What should you consider before creating a syllabus?

Creating a syllabus might be pretty daunting, depending on how much freedom you have in designing your course. If you have a wide range of options and directions that you can take, how do you start?

One useful approach is to ask yourself the following questions before devising your syllabus:

  • Why is this course important? For instance, within the program, discipline, curriculum, institution, or future career paths of the students?
  • What are the key learning outcomes? What do I need my students to know by the end of the course? What skills do I need them to acquire? And how can I deliver these outcomes most efficiently and effectively?
  • What assessment forms would effectively test whether students have achieved the learning outcomes?
  • What is my teaching philosophy — for instance, my views on pedagogy, learning, and education as a whole? Or my views on the ethics of different forms of assessment and grading?

Taking this reflective approach might create better syllabi and, as a result, better courses.

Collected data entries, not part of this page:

O 1.851 8.534 7.552
O 4.584 10.37 7.621
Ga 7.259 1.861 7.716
O 8.732 6.04 7.698
Ga 9.188 4.253 7.848
Ga 5.816 6.676 7.849
O 3.538 0.334 7.861
O 4.213 7.664 7.948
O 8.62 0.626 8.121
Zn 1.669 0.905 8.072
Ga 11.866 12.253 8.101
O 9.183 9.285 8.287
Ga 11.967 2.534 8.412
O 0.885 2.718 8.385
In 4.428 3.751 8.441
Ga 0.3 9.467 8.495
Ga 2.539 7.061 8.748
O 6.788 8.137 8.725
O 2.616 5.137 8.76
O 6.289 2.77 8.943
O 5.72 12.694 9.033
Ga 12.454 6.103 9.299
In 8.901 7.39 9.368
In 4.9 9.168 9.358
O 0.466 12.9 9.381
O 10.621 12.189 9.525
O 9.023 3.801 9.632
O 5.411 5.462 9.604
O 11.679 9.829 9.63
Ga 9.792 10.49 9.613
Ga 4.116 0.603 9.677
Ga 9.617 0.806 9.708
O 0.875 7.312 9.73
O 3.504 2.374 9.819
O 1.56 9.936 9.857
O 11.075 1.957 9.976
O 10.915 6.916 9.96
O 12.539 4.458 10.089
In 1.653 3.544 10.261
In 7.084 4.204 10.307
O 8.085 11.288 10.32
Ga 1.468 11.668 10.441
Ga 6.958 12.777 10.364
O 3.477 7.617 10.452
Zn 10.694 3.998 10.662
O 3.177 12.296 10.71
O 7.964 6.159 10.801
O 8.263 1.066 10.916
Ga 11.265 8.518 10.852
O 9.448 9.078 10.946
Ga 4.327 6.035 11.019
O 5.494 10.082 11.044
In 12.357 0.671 11.351
In 1.632 8.493 11.431
O 5.481 0.322 11.504
O 3.084 4.726 11.467
O 0.668 2.332 11.66
In 7.511 9.947 11.759
O 0.42 11.873 11.922
O 6.078 3.393 11.962
O 12.481 8.582 12.186
In 4.386 11.409 12.305
O 10.664 12.836 12.334
O 5.532 6.285 12.441
Ga 7.377 6.772 12.397
Ga 5.353 1.819 12.535
O 10.894 4.418 12.518
O 2.584 10.215 12.631
Zn 9.224 1.044 12.758
Zn 12.606 3.464 12.919

A periodic cell (Ga36In24O101Zn12, charge +2), relaxed in HSE06:
173
Lattice="12.9229 0 0 0 12.9229 0 0 0 12.9229" pbc="T T T"
O 7.55 8.407 0.149
Ga 2.927 3.983 0.196
O 3.673 2.241 0.413
O 1.978 7.699 0.427
Zn 5.969 4.595 0.508
O 6.482 10.983 0.464
O 8.727 2.7 0.664
O 1.249 4.44 0.692
Ga 9.479 4.378 0.701
O 8.008 5.53 0.713
Zn 1.183 11.356 0.679
Zn 10.509 11.621 0.903
Ga 12.032 8.863 1.023
O 6.332 1.221 1.094
O 4.654 8.595 1.077
O 11.833 2.128 1.174
Ga 2.944 9.126 1.165
O 10.38 9.658 1.287
O 4.134 12.296 1.303
O 4.036 4.885 1.385
O 1.402 0.193 1.496
Zn 4.606 6.742 1.461
Ga 6.866 12.404 1.541
O 8.716 12.733 1.51
Ga 3.113 0.845 1.64
In 1.04 6.237 1.664
Ga 7.413 2.476 1.889
O 12.145 7.233 1.857
In 6.483 9.193 1.856
O 0.117 10.172 1.87
Ga 12.741 0.842 2.095
O 6.334 3.878 2.254
O 11.388 12.526 2.486
O 9.786 4.481 2.568
O 6.267 7.166 2.648
Zn 11.243 3.128 2.674
Zn 7.776 5.923 2.701
O 2.805 10.163 2.673
O 12.576 4.667 2.879
Ga 9.625 9.09 2.941
O 8.083 10.01 2.916
O 2.417 7.002 3.032
In 4.371 3.582 3.069
O 3.533 1.639 3.261
In 11.075 6.132 3.298
O 9.301 7.254 3.312
O 6.232 12.248 3.262
In 9.618 0.301 3.38
O 7.981 1.903 3.548
O 0.417 1.879 3.556
Ga 12.501 10.449 3.648
In 4.237 11.303 3.644
Ga 0.778 3.664 3.901
O 2.491 4.208 3.868
O 5.627 9.735 3.902
Zn 2.248 8.866 3.962
O 10.812 9.852 4.148
O 10.627 1.983 4.274
O 4.746 5.57 4.363
Ga 2.934 5.971 4.469
In 5.478 7.718 4.504
Zn 7.291 10.787 4.505
In 6.409 0.868 4.641
O 7.53 5.058 4.595
In 8.976 3.354 4.721
O 0.514 9.167 4.669
O 12.867 11.971 4.656
O 5.426 2.8 4.839
O 8.451 12.573 4.954
O 12.003 6.459 5.085
O 3.598 8.102 5.216
In 12.454 1.162 5.294
O 4.516 12.681 5.269
Ga 5.921 4.513 5.382
O 10.041 4.971 5.373
In 3.349 1.504 5.456
O 2.75 10.661 5.523
O 0.063 3.593 5.643
In 8.652 6.568 5.629
O 8.926 8.569 5.812
Ga 1.25 11.591 5.902
O 1.955 6.058 5.956
O 1.506 0.594 6.07
In 0.489 7.563 6.071
Ga 11.727 4.957 6.203
O 6.624 7.513 6.229
In 10.674 9.547 6.28
O 7.359 10.798 6.565
O 6.382 0.619 6.672
O 3.262 3.12 6.723
O 8.187 3.114 6.708
Ga 3.375 9.27 6.661
Ga 8.68 12.166 6.757
O 10.396 11.487 6.938
In 1.579 4.328 7.048
O 5.62 4.997 7.093
Ga 7.648 9.06 7.152
O 11.789 0.995 7.261
O 12.08 8.534 7.316
Ga 4.982 12.245 7.255
O 0.277 11.095 7.428
O 12.816 5.752 7.539
O 10.952 3.805 7.579
O 1.857 8.522 7.557
O 4.59 10.377 7.619
Ga 7.241 1.834 7.713
O 8.717 6.018 7.717
Ga 5.809 6.676 7.838
O 3.499 0.303 7.891
Ga 9.18 4.232 7.856
O 4.219 7.676 7.961
O 8.606 0.601 8.106
Zn 1.655 0.928 8.059
Ga 11.866 12.231 8.101
O 9.176 9.262 8.304
Ga 11.956 2.498 8.383
O 0.863 2.731 8.387
In 4.418 3.753 8.426
Ga 0.309 9.471 8.497
O 2.615 5.15 8.741
O 6.784 8.13 8.711
Ga 2.542 7.073 8.766
O 6.284 2.788 8.914
O 5.709 12.73 9.032
Ga 12.465 6.113 9.313
In 4.924 9.173 9.345
In 8.905 7.376 9.373
O 0.451 12.904 9.381
O 10.598 12.168 9.502
O 9.009 3.802 9.641
O 5.404 5.452 9.597
O 11.676 9.825 9.623
Ga 9.781 10.472 9.618
Ga 4.097 0.612 9.678
Ga 9.609 0.787 9.693
O 0.88 7.326 9.741
O 3.49 2.384 9.794
O 11.067 1.938 9.947
O 1.55 9.945 9.869
O 10.918 6.927 9.954
O 12.562 4.492 10.131
In 1.642 3.546 10.257
In 7.072 4.204 10.292
O 8.066 11.275 10.329
Ga 1.464 11.68 10.44
Ga 6.946 12.766 10.364
O 3.479 7.612 10.457
Zn 10.704 3.997 10.645
O 3.168 12.312 10.718
O 7.944 6.164 10.791
O 8.265 1.042 10.904
Ga 11.264 8.524 10.851
Ga 4.326 6.028 11.013
O 9.449 9.08 10.953
O 5.484 10.09 11.034
In 12.36 0.682 11.344
In 1.63 8.505 11.432
O 5.484 0.32 11.511
O 3.086 4.715 11.455
O 0.652 2.342 11.647
In 7.492 9.946 11.763
O 0.428 11.899 11.922
O 6.099 3.377 11.955
O 12.478 8.592 12.184
In 4.378 11.424 12.291
O 10.681 12.87 12.344
O 5.529 6.274 12.436
Ga 7.37 6.762 12.392
Ga 5.357 1.817 12.539
O 10.873 4.413 12.506
O 2.592 10.23 12.633
Zn 9.207 1.044 12.751
Zn 12.608 3.493 12.909

A periodic cell (Ga36In24O101Zn12, charge +2), relaxed in r2SCAN:
173
Lattice="12.9229 0 0 0 12.9229 0 0 0 12.9229" pbc="T T T"
Zn 12.571 3.514 0.127
Ga 2.908 3.981 0.17
O 3.636 2.267 0.376
O 1.823 7.705 0.394
Zn 5.984 4.606 0.539
Zn 9.925 1.22 0.551
Zn 1.119 11.325 0.593
Ga 9.39 4.349 0.71
O 7.959 5.535 0.67
Ga 7.159 12.401 0.747
O 8.673 2.64 0.769
O 1.262 4.352 0.83
O 6.004 10.972 0.882
O 6.335 1.131 1.009
O 4.599 8.461 1.019
Ga 12.052 8.772 1.004
Ga 2.896 9.036 1.137
O 3.91 12.484 1.072
O 11.649 2.011 1.251
O 1.243 0.221 1.366
O 4.075 4.803 1.364
O 10.336 9.294 1.399
Zn 10.015 11.125 1.528
O 8.837 12.68 1.532
Ga 2.903 0.963 1.564
In 1.08 6.213 1.681
Zn 4.455 6.683 1.656
In 6.546 9.02 1.691
O 12.168 7.134 1.837
O 0.086 10.152 1.818
Ga 7.358 2.315 1.993
Ga 12.64 0.716 2.172
O 6.368 3.805 2.293
O 2.884 10.27 2.518
O 11.279 12.421 2.501
O 9.71 4.443 2.557
O 6.298 7.044 2.606
Zn 7.708 5.676 2.735
O 8.185 9.974 2.69
In 4.673 11.348 2.668
Zn 11.13 3.093 2.788
O 12.508 4.539 2.853
O 2.664 6.895 2.864
In 4.37 3.542 3.053
O 3.48 1.601 3.217
Ga 9.55 8.876 3.167
In 11.047 6.039 3.256
O 9.218 7.054 3.346
O 6.262 12.372 3.436
In 9.579 0.268 3.524
O 0.393 1.821 3.532
O 5.649 9.653 3.634
Ga 12.57 10.368 3.637
O 7.966 1.797 3.695
Ga 0.766 3.618 3.878
O 2.489 4.148 3.924
Zn 2.545 9.382 4.135
O 10.902 9.71 4.149
O 4.759 5.533 4.331
Zn 7.216 10.737 4.268
O 10.613 1.94 4.37
Ga 2.957 5.979 4.428
In 5.504 7.725 4.44
O 0.7 9.103 4.498
O 0.005 11.938 4.617
O 7.507 4.907 4.682
O 8.741 11.935 4.803
In 6.392 0.818 4.93
O 5.362 2.75 4.899
In 8.932 3.239 4.959
O 12.029 6.436 5.014
O 3.631 8.141 5.199
In 12.47 1.157 5.325
O 10.07 4.921 5.288
In 3.313 1.579 5.37
Ga 5.86 4.476 5.416
O 8.804 8.584 5.473
O 0.036 3.564 5.626
In 8.65 6.517 5.57
O 2.758 10.688 5.753
O 4.68 0.097 5.896
O 1.971 6.066 5.905
In 0.52 7.594 5.943
Ga 1.26 11.66 5.972
O 1.514 0.647 6.098
Ga 11.716 4.98 6.18
O 6.589 7.417 6.215
In 10.545 9.471 6.243
O 7.072 10.608 6.408
Ga 8.425 11.874 6.613
O 7.514 0.556 6.725
O 3.157 3.034 6.82
Ga 3.375 9.168 6.76
O 8.259 3.058 6.966
In 1.542 4.357 7.023
Ga 7.526 8.947 7.021
O 5.503 4.973 7.097
O 11.68 0.967 7.238
O 12.086 8.549 7.17
O 10.065 11.289 7.228
O 0.168 11.163 7.403
O 12.811 5.788 7.516
O 1.792 8.481 7.543
Ga 4.579 12.07 7.476
O 10.948 3.876 7.581
O 8.715 6.01 7.665
O 4.503 10.248 7.791
Ga 5.743 6.624 7.869
O 4.143 7.609 7.941
Ga 9.201 4.273 7.993
O 9.152 8.972 8.013
Zn 1.718 1.147 8.095
Ga 7.37 1.779 8.089
Ga 11.883 2.493 8.311
Ga 11.91 12.316 8.258
O 3.109 12.827 8.306
O 0.768 2.813 8.391
Ga 0.274 9.499 8.39
In 4.349 3.761 8.461
O 6.714 8.066 8.717
O 2.555 5.156 8.75
Ga 2.484 7.065 8.772
O 5.631 12.913 8.827
O 6.202 2.878 8.931
Ga 9.693 10.524 9.109
Ga 12.423 6.173 9.289
In 8.873 7.349 9.336
O 0.417 0.09 9.407
O 11.619 9.888 9.413
In 4.914 9.053 9.454
O 7.875 11.063 9.474
O 10.545 12.226 9.487
O 5.336 5.494 9.602
O 8.119 1.045 9.663
O 0.863 7.345 9.749
Ga 4.029 0.635 9.833
O 3.34 2.391 9.758
O 9.022 3.89 9.774
O 1.495 9.987 9.798
O 11.147 2.08 9.94
O 10.904 7.014 9.92
O 12.566 4.629 10.234
Ga 6.918 12.569 10.181
Ga 9.809 0.776 10.267
In 1.575 3.677 10.259
In 7.023 4.259 10.32
Ga 1.426 11.709 10.388
O 3.466 7.665 10.473
Zn 10.76 4.01 10.695
Ga 11.213 8.683 10.735
O 9.411 9.181 10.684
O 7.916 6.185 10.766
O 3.019 12.419 10.935
O 5.53 10.259 10.964
Ga 4.308 6.078 11.058
O 5.375 0.447 11.307
In 12.536 0.827 11.337
In 1.545 8.56 11.399
In 7.625 10.049 11.401
O 3.025 4.804 11.474
O 0.737 2.479 11.785
O 10.535 0.47 11.913
O 0.305 11.881 11.863
O 7.71 12.09 11.915
O 6.082 3.39 11.976
O 12.388 8.7 12.113
In 4.311 11.405 12.243
O 5.532 6.262 12.428
Ga 7.333 6.806 12.353
Ga 5.321 1.817 12.503
O 10.849 4.323 12.588
O 2.544 10.173 12.599
O 7.527 8.53 12.814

That is why it is helpful to see a syllabus as not just a professional document but a personal one. In other words, one that reflects your overall ideals and ethos around teaching and the contribution you want to make to your students’ lives — and even the world.

What should a syllabus include?

There are no fixed rules for what should be in a syllabus, as it all depends on the course, educational level, and institution expectations. That is why it is a good idea to consult with your supervisors or administration department before compiling yours — for instance, if you are new to an institution, there might be a set template they would prefer you to use.

Yet while every syllabus is different, key elements will usually include the following:

  • Course title.
  • Name and title of instructor.
  • Department and faculty.
  • Course dates.
  • Meeting time and place.
  • Credit hours earned.
  • Eligibility prerequisites.
  • Brief course description and overview.
  • Course aims and objectives.
  • Course texts (including any expectations of pre-course preparation or reading).
  • Schedule of topics.
  • Outline of assessments.
  • Assessment dates and deadlines.
  • Assessment procedures, e.g., how to submit assignments and guidelines for referencing sources.
  • Assessment marking standards, e.g., distribution of grades.

Beyond these essentials, here are some other elements that you might want to incorporate:

  • Instructor’s contact details.
  • Teaching assistant’s contact details.
  • Course administrator’s contact details.
  • Instructor’s office hours.
  • Brief bio and list of qualifications of the instructor.
  • Research interests and publications of instructor.
  • Institutional resources for students with additional needs.
  • Summary of teaching and learning methods, e.g., lectures, seminars, workshops.
  • The context of the course within the wider program or discipline.
  • Overview of relevance and importance, of course.
  • Statement of values of the institution and/or instructor.
  • The rationale for the choice of teaching and assessment methodologies.
  • Information on any field trips.
  • Suggestions for additional reading or research materials.
  • Guidance on managing course workload, assessments, etc. This could include advice on group work, time management, and effective study techniques.
  • Class policies, e.g., attendance, lateness, mobile phone use, food and drink in class.
  • Expectations of class behavior, e.g., civil discussion, mutual respect, and equal contributions to group projects.
  • Attendance policy and sanctions for unsatisfactory attendance.
  • Class communications, e.g., how students communicate with you and each other, such as a university platform or app.
  • Priming students in advance if contentious, controversial, or potentially triggering topics might be covered in class.

Of course, not every syllabus must include all of the above elements. It is all about context and your institution’s expectations.

Yet if there is a crucial rule of thumb to syllabus design, it is this — make it as well-thought-out and reflective as possible. Because when you have a clear vision for your syllabus, you have a clear vision for your course. This, in turn, will help you plan your teaching in a more focused and effective way, creating a better learning experience for students.